Document segment:
Parts of a law expanding authorities' ability to conduct surveillance operations were ruled unconstitutional by Germany's highest court. The case is seen as a bellwether for the fate of similar laws in other states.

Police officers in Mecklenburg-Lower Pomerania
The law also expanded the powers of undercover police officersImage: Jens Büttner/dpa/picture alliance

Germany's Federal Constitutional Court (BVerfG) ruled on Wednesday that increased police powers in the northern state of Mecklenburg-Lower Pomeria were partially unconstitutional.

The court gave the state government until the end of the year to reform the laws, taking issue with how they were framed.

What do the new laws entail?

At the heart of the case are a set of 2020 laws that expanded the use of surveillance measures such as wiretapping, drone video recordings and undercover policing.

Controversial from the beginning, the lawsuit was organized by the German Society for Civil Rights (GFF). The plaintiffs were a group of citizens that included a lawyer, a journalist, and members of the fan scene for soccer team FC Hansa-Rostock.

Lawyers argued that the so-called Security and Order Law (SOG) invaded personal liberties by allowing police to install spyware on phones and computers or use drones to capture video of suspects. Authorities were given the right to take such measures with only probable cause, the plaintiffs argued, and without the need for hard evidence of a danger to the community.

The police said they could only carry out these measures if they obtained a court order from the judge.

The case is seen as a possible indicator of the fate of similar laws that have been enacted across Germany's 16 federal states.

Task description: List everyone that the article on the German police surveillance ruling names as included in the group of citizens who were the plaintiffs.

Supplied data:
Compound & Symmetry & Theory & Result \\
\hline
Sc12Ni6Al & Im-3 & DFT (r2SCAN) & Sc 3d orbital occupancy per atom 1.9; mean energy of the filled scandium 3d states measured from the Fermi level -1.49 eV; Ni 3d orbital occupancy per atom 8.9; mean energy of the filled nickel 3d states measured from the Fermi level -2.25 eV; Al 3p orbital occupancy per atom 3.0; mean energy of the filled aluminum 3p states measured from the Fermi level -1.67 eV \\
Bi2ScO4F & P4/mmm & DFT (r2SCAN) & Bi 6s orbital occupancy per atom 1.7; normalized first moment of the occupied Bi 6s projected density of states about the VBM -8.19 eV; Bi 6p orbital occupancy per atom 1.4; normalized first moment of the occupied Bi 6p projected density of states about the VBM -3.54 eV; Sc 3d orbital occupancy per atom 1.1; normalized first moment of the occupied Sc 3d projected density of states about the VBM -2.93 eV \\
intermetallic Hf$_{4}$CoNi$_{3}$ & Pmm2 & DFT (r2SCAN) & Hf 5d orbital occupancy per atom 3.1; mean energy of the filled hafnium 5d states measured from the Fermi level -2.42 eV; Co 3d orbital occupancy per atom 7.9; mean energy of the filled cobalt 3d states measured from the Fermi level -1.97 eV; Ni 3d orbital occupancy per atom 8.8; mean energy of the filled nickel 3d states measured from the Fermi level -2.43 eV \\
gadolinium molybdenum oxide (Gd$_{3}$MoO$_{7}$) & Pnma & r²SCAN+U & Gd 5d orbital occupancy per atom 1.2; normalized first moment of the occupied Gd 5d projected density of states about the VBM -3.53 eV; Gd 4f orbital occupancy per atom 7.1; normalized first moment of the occupied Gd 4f projected density of states about the VBM -3.35 eV; Mo 4d orbital occupancy per atom 3.5; normalized first moment of the occupied Mo 4d projected density of states about the VBM -4.81 eV \\
strontium cobalt zirconium oxide (Sr$_{2}$CoZrO$_{6}$) & Fm$\bar{3}$m & r²SCAN+U & Co 3d orbital occupancy per atom 6.8; normalized first moment of the occupied Co 3d projected density of states about the VBM -3.76 eV; Zr 4d orbital occupancy per atom 1.9; normalized first moment of the occupied Zr 4d projected density of states about the VBM -3.26 eV; O 2p orbital occupancy per atom 5.1; normalized first moment of the occupied O 2p projected density of states about the VBM -2.23 eV \\
Tl3Pb2UTe6 & C2/m & r²SCAN+rVV10 & Tl 6s orbital occupancy per atom 1.9; normalized first moment of the occupied Tl 6s projected density of states about the VBM -4.59 eV; Tl 6p orbital occupancy per atom 1.1; Pb 6s orbital occupancy per atom 1.9; normalized first moment of the occupied Pb 6s projected density of states about the VBM -7.26 eV; Pb 6p orbital occupancy per atom 1.8 \\
intermetallic TaW$_{2}$ & Fmmm & DFT (r2SCAN) & Ta 5d orbital occupancy per atom 4.1; mean energy of the filled tantalum 5d states measured from the Fermi level -2.12 eV; W 5d orbital occupancy per atom 4.9; mean energy of the filled tungsten 5d states measured from the Fermi level -2.58 eV \\
C$_{17}$H$_{22}$O$_{5}$S & P1 & r²SCAN+rVV10 & C 2p orbital occupancy per atom 2.7; normalized first moment of the occupied C 2p projected density of states about the VBM -5.44 eV; H 1s orbital occupancy per atom 0.7; normalized first moment of the occupied H 1s projected density of states about the VBM -5.58 eV; O 2p orbital occupancy per atom 4.4; normalized first moment of the occupied O 2p projected density of states about the VBM -4.51 eV \\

DFT results

We ran r2SCAN+rVV10 on the reaction Ta(NMe2)5 → C10H29N5Ta* + H* (by C-H scission; Ta(NMe2)5 = pentakis(dimethylamido)tantalum) at a full inhibitor layer of acetylacetone (enol) (bound by Hacac → C5H7O2* + ½ H2; 2.5 per nm²), less one molecule per cell, on bare Ru(0001) (1.57 nm² cell) and found that its atoms-in-molecules (AIM) charge of the reacting Ru atom at the transition state is 0.05 e, its atoms-in-molecules (AIM) charge of the reacting C atom at the transition state is 0.31 e and its atoms-in-molecules (AIM) charge of the reacting H atom at the transition state is -0.04 e.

Simulation summary

Compound, Symmetry, Case, Method, Remark, Result
GaPtLaAg2, "I4mm, tetragonal", -, DFT (PBEsol), -, volume 20 Å³ per atom
MgTiGa2, P4/mmm, +1.6% uniaxial strain along [001], PET-OMAD-S (machine-learned potential), -, volume 16 Å³ per atom
AlIrRuHf, "F-43m, cubic", -, RPA@r2SCAN, -, formation energy -1.0 eV per atom
Sr2LaNbO6, R-3, -, MACE-MPA-0+D3(BJ) (machine-learned potential), -, lowest optical phonon at the zone centre (negative if imaginary) 61.20 cm⁻¹
NiIrW2, "Pmm2, orthorhombic", -, DFT-LDA, -, volume 14 Å³ per atom
Zn2MgSrH7F, "Amm2, orthorhombic", -, DFT (PBEsol), doubtful: the cell and its end members may not have kept one structure, energy of mixing from SrMgZn2F8 and SrMgZn2H8 in the Cmmm structure -10.22 meV/atom
AlGa4In2N7, "Imm2, orthorhombic", -, PET-OMAD-S+D3(BJ) (machine-learned potential), -, elastic Debye temperature 518.6 K
ZnHg2MgS4, "I-42m, tetragonal", -, DFT (r2SCAN), without LO-TO splitting, highest zone-center phonon frequency 335 cm⁻¹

Ti3GeO8 (Cmmm)
functional: HSEsol
volume per atom: 10 Å^3/atom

Simulation summary

- 3C-SiC in F-43m, Gd on Si's site, charge -1, no free-carrier scattering, 1e20 defects/cm³: r²SCAN + T-matrix and Boltzmann transport (remark: this method missed its lab check on dopants that give free carriers; the defect's scattering is probably a little low) κ_L reduction at 300 K 66 %, defect-induced thermal resistivity at 300 K 3.9 m K/kW
- AlN, point defect Zn(i), neutral, 1e20 defects/cm³, averaged over directions: r²SCAN + T-matrix and Boltzmann transport (remark: this method missed its lab check) κ_L reduction at 300 K 67 %, defect-induced thermal resistivity at 300 K 5.9 m K/kW
- Si, point defect Ta(Si), charge -1, 2 unpaired electrons, no free-carrier scattering, 1e20 defects/cm³: r²SCAN + T-matrix and Boltzmann transport (remark: this method missed its lab check on dopants that give free carriers; leaves out scattering by the defect's spin or reorientation) κ_L reduction at 300 K 68 %, defect-induced thermal resistivity at 300 K 13 m K/kW
- α-Ga2O3 in R-3c, Sb on Ga's site, charge +2, no free-carrier scattering, 1e20 defects/cm³, averaged over directions: PBEsol (partly with r²SCAN force constants) + T-matrix and Boltzmann transport (remark: the same calculation in r2SCAN missed its lab check on dopants that give free carriers; the defect's scattering is probably a little low) κ_L reduction at 300 K 6.4 %, defect-induced thermal resistivity at 300 K 4.5 m K/kW
- zinc-blende InP in F-43m, Bi on In's site, neutral, 1e20 defects/cm³: PBEsol (partly with r²SCAN force constants) + T-matrix and Boltzmann transport (remark: the same calculation in r2SCAN missed its lab check; from a small supercell, whose images affect the defect strongly) κ_L reduction at 300 K 67 %, defect-induced thermal resistivity at 300 K 40 m K/kW
- MgO in Fm-3m, Rh on Mg's site, charge +1, no free-carrier scattering, 1e20 defects/cm³: r²SCAN + T-matrix and Boltzmann transport (remark: this method missed its lab check on dopants that give free carriers; the defect's scattering is probably a little low) κ_L reduction at 300 K 22 %, defect-induced thermal resistivity at 300 K 5.4 m K/kW
- wurtzite GaN in P63mc, interstitial Li, charge +1, no free-carrier scattering, 1e20 defects/cm³, averaged over directions: PBEsol (partly with r²SCAN force constants) + T-matrix and Boltzmann transport (remark: the same calculation in r2SCAN missed its lab check on dopants that give free carriers; the defect's scattering is probably a little low) κ_L reduction at 300 K 32 %, defect-induced thermal resistivity at 300 K 2.1 m K/kW
- alpha-Al2O3 in R-3c, point defect Na(Al), charge -2, no free-carrier scattering, 1e20 defects/cm³, averaged over directions: HSE06 (partly with r²SCAN force constants) + T-matrix and Boltzmann transport (remark: the same calculation in r2SCAN missed its lab check on dopants that give free carriers; the defect's scattering is probably a little low) κ_L reduction at 300 K 14 %, defect-induced thermal resistivity at 300 K 4.2 m K/kW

Answer below:
- a lawyer
- a journalist
- members of the fan scene for soccer team FC Hansa-Rostock